DOL, the Department of Homeland Security and the State Department proposed removing cotton from Uzbekistan from the list in a notice of initial determination published July 31.
Federal contractors that supply products on the list must prove they made a good faith effort to determine if the products were produced under forced labor, and they are prohibited from acquiring goods falling under the product-country pairs on the list.
“After a thorough review of the comments received and information available, the departments have determined that the use of forced child labor in the cotton harvest in Uzbekistan has been significantly reduced to isolated incidents,” DOL said.
When DOL added cotton from Uzbekistan to the list in 2010, forced child labor was “pervasive” in the country’s cotton sector, the announcement says.

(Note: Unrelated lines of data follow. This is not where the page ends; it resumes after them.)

1. ordered GaAs0.25P0.75 (space group P-43m, No. 215), pair of As_Ga and Ga_As antisite defects, charge: 0: ML-DFT (r2SCAN) close anti-site pair energy 2.90 eV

# Machine-learning estimates for materials that may not exist (not calculations)

tetragonal Zr2HfFe5B2 (zirconium hafnium iron boride) [P4/mbm] by ML-r²SCAN => D(EF) 0.59 per eV per atom
cubic Rb2FrFeF6 (rubidium francium iron fluoride) [Fm-3m] by ML-r2SCAN+U => separation between the lowest conduction band and the next one of the same spin 0.0 eV
tetragonal intermetallic Mn4Pt3 [I4/mmm] by ML-r²SCAN => DOS spin polarization at EF -1 %
Fm-3m NbC(100) on Fm-3m KH(100) by ML-r2SCAN+rVV10 with HSE06 band edges (remark: this method failed a lab check) => hole barrier height 3.1 eV
rhombohedral Cs5BrCl4 [R-3m] by ML-r2SCAN + spin-orbit coupling => spin-splitting coefficient αVB 0.000 eV Å
monoclinic La4Te3O4 [C2/m] by ML-r2SCAN + spin-orbit coupling => magnitude of the valence-band spin splitting 0.0 meV
cubic RbI(100)/sodalite-type Ca4Al6O13(100) interface, coincidence cell 2 by ML-r2SCAN+rVV10 => interface dipole Δ 0.5 eV
monoclinic intermetallic Mg2ScV [P2_1/m] by ML-r²SCAN => plasmonic FOM (−Re ε/Im ε) at 633 nm 0.3
orthorhombic MnCoKGe2 (manganese cobalt potassium germanide) [Pmma] by ML-r²SCAN => Young modulus 53 GPa
monoclinic intermetallic Y2Au4Zn [C2/m] by ML-r²SCAN => solar absorptance of an opaque sample 41 %
orthorhombic Sr2Na3SbO6 [Fddd] by ML-GGA-PBEsol => magnetic moment 0.00 μ_B/atom
triclinic Bi2LuCaB3Sb2O15 [P-1] by ML-r²SCAN => predicted derivative of the smallest direct gap with respect to ln V -1.9 eV
monoclinic Ti2WO7 (titanium tungsten oxide) [P2_1/c] by ML-r2SCANh, of the electrons alone, at long wavelengths => Δn 0.14
orthorhombic intermetallic Pd4Zn [Immm] by ML-r²SCAN (remark: probably metallic, and in good metals electrons carry most of the heat) => minimal lattice thermal conductivity (k_min) 0.81 W m-1 K-1
orthorhombic Sc2Ru3Ge5 (scandium ruthenium germanide) [Ibam] by ML-r²SCAN => imaginary part of the interband dielectric function at 3 eV 18
monoclinic Sc2GeSe5 [C2/c] by ML-r2SCAN+rVV10 => average phonon frequency 157 cm-1
Y12TiIr6O8 [P21/m] by ML-r²SCAN => real part ε1 of the complex permittivity for 633 nm light 4
monoclinic NaInGaAs2 (sodium indium gallium arsenide) [P2_1/c], temperature: 300 K by ML-r²SCAN => ρc_v 1.6 MJ/(m³ K)
SrYPt2Ga2 [P-3m1] by ML-r²SCAN => minimum plasma frequency 3.3 eV
MgMoC2 [R3m] by ML-r²SCAN => second-order elastic constant C13 78 GPa
cubic intermetallic SrCaMgAl [F-43m] by ML-r²SCAN => imaginary part of the interband dielectric function at 1.5 eV 15
monoclinic Ga12KCsH6Br6 [Cc], temperature: 300 K by ML-r²SCAN => median relaxation time τ of the heat carriers 7 ps
tetragonal Eu2AgZn3Ge4 (europium silver zinc germanide) [P4/nmm] by ML-r²SCAN => second-order elastic constant C13 51 GPa
hexagonal V5Ge3 (vanadium germanide) [P6_3/mcm] by ML-r²SCAN => density of states at the Fermi energy 0.59 per eV per atom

Output of a DFT surrogate for known or invented materials:

Compound, Space group, System, Theory, Result
Ca3MnO2(AlO3)2, C2/m, "(100) surface, from the bulk band edges", ML-r2SCAN+U, ionization potential 5.88 eV
1L-ZrSe₂/Pt₃Sn (111) interface, -, -, ML-r2SCAN+rVV10, unrelaxed work of separation 0.99 J/m²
Estimates, from a fitted model

# ML-estimated formation enthalpy per atom [eV/at.]
LiAlSi3O8, -3.17
Ge2S3, -0.42
Bi2I3Cl3, -0.67
Rb9La3BiI21, -1.54
LiTe, -0.83
bromine monofluoride, -0.58
molybdenum monocarbide (P-6m2), -0.21
SrBr2O6, -0.82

ML estimates for materials that may not exist

ML-r²SCAN+rVV10 gives monoclinic Bi1 O2 Rb1 (C2/c) an effective hole mass of 1.94 mₑ.
ML-r²SCAN+rVV10 predicts that orthorhombic Be1 K4 Po5 Pt2 (Pmn21) has an effective hole mass of 0.70 mₑ.
ML-DFT-r2SCAN gives monoclinic Ca1 I1 O2 P1 (P21/m) an effective hole mass of 0.98 mₑ.
ML-r²SCAN+rVV10 predicts that monoclinic As1 Mn2 P1 S6 (C2/m) has an effective hole mass of 1.65 mₑ.
ML-DFT-r2SCAN gives orthorhombic Cl5 In1 Sr1 (Immm) an effective hole mass of 2.44 mₑ.
ML-DFT-r2SCAN gives cubic C2 Cs4 Li4 O9 Sr1 (P213) an effective hole mass of 23.1 mₑ.
ML-DFT-r2SCAN predicts that orthorhombic Ca2 O4 Sn1 (P21212) has an effective hole mass of 6.6 mₑ.
ML-r²SCAN+U+rVV10 gives trigonal Cl6 Hf1 V1 (P-31c) an effective hole mass of 39 mₑ.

But available reporting for the 2017 and 2018 harvest seasons indicates any child labor in Uzbekistan’s cotton sector now happens in isolated occurrences and that the Uzbek government has generally made improvements in investigating and remedying forced labor cases such as children being forced to pick cotton and bring it to school to meet cotton quotas, DOL said.
The involved departments will continue to monitor future cotton harvests while maintaining the list, DOL said.
A U.S. interagency committee in December held a hearing to consider whether to revoke the Generalized System of Preferences (GSP) for countries including Uzbekistan, after the International Labor Rights Forum (ILRF) petitioned the Trump administration to review the country’s eligibility.